Ms. is a proud media sponsor and partner of the League of Women Voters Los Angeles and UCLA Film and Television Archive’s Women to the Polls: Suffrage Film Festival. In this dedicated series, we’ll be syndicating the program in time with each day of screenings.
In American Democracy (1832), Alexis de Tocqueville famously argued that the unique treatment of American women contributed to the fledgling democracy’s prosperity. Rather than trying to make the sexes equal or the same, as in Europe, in America, their difference is respected: “American women never manage the outward concerns of the family or conduct a business or take a part in political life; nor are they ever compelled to perform the rough labor of the fields or to make any of those laborious efforts which demand the exertion of physical strength.”
Eighty years later, in Making an American Citizen (1912), Alice Guy Blaché filmed the story of Ivan Orloff, a swarthy Eastern European immigrant, and his unnamed and beleaguered wife, directly applying Tocqueville’s ideas.
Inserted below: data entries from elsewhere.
DFT results

tetragonal Pb2TiSnO6 [P4/mmm, #123], at 4 gigapascals
functional: LDA
calculated min. direct gap: 2.347 eV

Pb4HgSnS6 [P-3m1]
functional: r2SCAN+rVV10
m_e*: 0.18 m0

PbCl2-type barium chloride
functional: HSE06@PBE
calculated min. direct gap: 6.332 eV

zinc blende Si0.5Ge0.5 [F-43m, #216], -0.5% (001) biaxial strain
functional: Tersoff (force field)
V/N: 21 A^3/atom

orthorhombic GaAlNP [Pmm2, #25], -0.5% (001) biaxial strain
functional: PBEsol
remark: doubtful
D(E) averaged from about 0.2 eV below to about 0.2 eV above E_F: 0.047 states/eV per atom

tetragonal BaZrAg2Sb4 [P4mm, #99]
functional: PBEsol
calculated band gap: 0.0 eV

alpha-SnO [P4/nmm], +1% biaxial strain in the (001) plane
functional: rVV10
cell parameter a: 3.929 Å
unit cell dimension c: 4.898 Å
density: 5.916 g cm⁻³
avg. NN distance r_NN: 2.277 Å
shortest O–X distance (X in the first shell): 2.277 Å
distance from oxygen to the furthest atom in its first coordination sphere: 2.277 Å
measured: unstrained SnO (litharge type (B10), P4/nmm): a = 3.796 Å; unstrained SnO (tetragonal, P4/nmm): density 6.446 g/cm³

tetragonal KGdMo2O6 [P4/mmm, #123]
functional: r2SCAN
remark: doubtful
D(E) averaged from about 0.2 eV below to about 0.2 eV above E_F: 0.441 states/eV per atom
DOS spin polarization near E_F: -20.27 %

tetragonal TaCuCo2 [P4/mmm, #123]
functional: EAM (force field)
remark: doubtful: it relaxed to a cell whose proportions differ from the given one's by over 8%
V/N: 12 A^3/atom

orthorhombic RhAgCu2 [Pmm2, #25]
functional: PET-OMat-S (machine-learned potential)
remark: without LO-TO splitting
highest Γ-point phonon frequency: 230 cm^-1

MgCu4Sn [F-43m], +1.5% uniaxial strain along [110]
functional: PBE
density: 7.358 g cm⁻³
avg. NN distance r_NN: 2.634 Å
shortest Cu–X distance (X in the first shell): 2.486 Å
distance from copper to the furthest atom in its first coordination sphere: 2.558 Å
mean strain normal to the load axis: -0.390 %

TiMoCr2C2 [P4mm]
functional: SevenNet-0 (machine-learned potential)
V/N: 11 A^3/atom

Hf2SnS3Se3, sheet
functional: PBEsol
EA: 5.6 eV

Sr2TiSnO6 [P4/m], -2.25% biaxial strain in the (110) plane, other dimensions held
functional: rigid-ion Morse (force field)
remark: doubtful
energy difference ΔE with respect to the unstrained lattice: 16.37 meV atom⁻¹
avg. in-plane stress (+ = tension): -9.732 GPa

monoclinic Pt3PdGeSi3 [Pm, #6], -0.5% (010) biaxial strain
functional: PBEsol
D(E) averaged from about 0.2 eV below to about 0.2 eV above E_F: 0.234 states/eV per atom
energy difference ΔE with respect to the unstrained lattice: 0.535 meV atom⁻¹
avg. in-plane stress (+ = tension): -1.090 GPa

SnS2, sheet, +4.5% biaxial strain in its plane
functional: r2SCAN
hole effective mass (harmonic mean over directions): 1.835 m0
energy difference ΔE with respect to the unstrained lattice: 42.95 meV atom⁻¹
average in-plane stress (tensile positive): 3.598 N/m

MoMnPb2Sn2 [C222]
functional: PBE
V/N: 22 A^3/atom

In3B5C [Amm2]
functional: RPBE
V/N: 13 A^3/atom

trigonal PbCdI4 [P3m1, #156]
functional: PET-OMAD-S+D3(BJ) (machine-learned potential)
formation energy per atom: -0.9 eV/atom

cubic BaSrHfTiO6 [F-43m, #216]
functional: r2SCAN
V/N: 13 A^3/atom

2H-zinc sulphide
functional: AM05
V/N: 19 A^3/atom
measured: volume 19.81 Å³/atom (diffraction)

tetragonal KTiO3 [P4mm, #99]
functional: PBEsol
formation energy per atom: -2.3 eV/atom

ordered TiSe1.5S1.5, atomically thin sheet
functional: PBE
lowest zone-center optical phonon frequency (negative if imaginary): -35.61 cm^-1

orthorhombic strontium carbonate [Pnma, #62]
functional: PBE
V/N: 15 A^3/atom
measured: volume 12.95 Å³/atom (diffraction)

CdB2HfO6 [R-3], +1.6% biaxial strain in the (0001) plane
functional: PBEsol
cell parameter a: 4.978 Å
unit cell dimension c: 15.28 Å
density: 6.206 g cm⁻³
avg. NN distance r_NN: 1.552 Å
shortest Cd–X distance (X in the first shell): 2.346 Å
distance from cadmium to the furthest atom in its first coordination sphere: 2.346 Å

rhombohedral Hf3N2 [R3m, #160]
functional: PBE
V/N: 14 A^3/atom

Na4Ag4SeSTe2 [I4mm], +2.4% biaxial strain in the (001) plane
functional: PBEsol
energy difference ΔE with respect to the unstrained lattice: 3.824 meV atom⁻¹
avg. in-plane stress (+ = tension): 1.161 GPa

cubic Ba2LaFeO6 [Fm-3m, #225]
functional: PBE
net magnetization: 0.3 μB/atom

hexagonal AlV [P-6m2, #187], +0.75% (0001) biaxial strain
functional: PBEsol
cell parameter a: 2.751 Å
unit cell dimension c: 4.363 Å
density: 4.525 g cm⁻³
avg. NN distance r_NN: 2.698 Å
shortest Al–X distance (X in the first shell): 2.698 Å
distance from aluminum to the furthest atom in its first coordination sphere: 2.751 Å

Cu3Au-type ScIr3
functional: PBE
density: 16.87 g cm⁻³
avg. NN distance r_NN: 2.786 Å
cell parameter a: 3.940 Å
mean bond length between the Ir site and its 12 nearest neighbours: 2.786 Å

tetragonal Pb4Sb2O [I4/mmm, #139]
functional: SevenNet-l3i5 (machine-learned potential)
remark: without LO-TO splitting
highest Γ-point phonon frequency: 185 cm^-1

CdInAlTe4, atomically thin sheet
functional: PBE+D3(BJ)
ionization energy: 4.5 eV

Ivan learns the lessons that will make him a citizen: his wife is not a beast of burden; he cannot beat her; and he, not she, should till the fields while she makes dinner, puts flowers on the table and leads them in saying grace. Using an immigrant’s assimilation story, Blaché crystallizes the (no)place of American femininity in citizenship—elevated, disenfranchised and domestic, implicitly white and bourgeois, a key symbolic prop for masculine suffrage.
Crucially, work, business, labor and suffrage are not feminine.
The Shocking Miss Pilgrim (1947), set in 1874, anachronistically revisits women’s suffrage in relation to employment, femininity and heterosexual romance in the tale of Miss Pilgrim, one of the first trained “typewriters,” joining an all-male workplace, becoming a suffragette suffragist, and falling in love with her boss. Made right after the end of WWII, the film poses suffrage, employment and women’s ambition as challenges to romantic and personal happiness.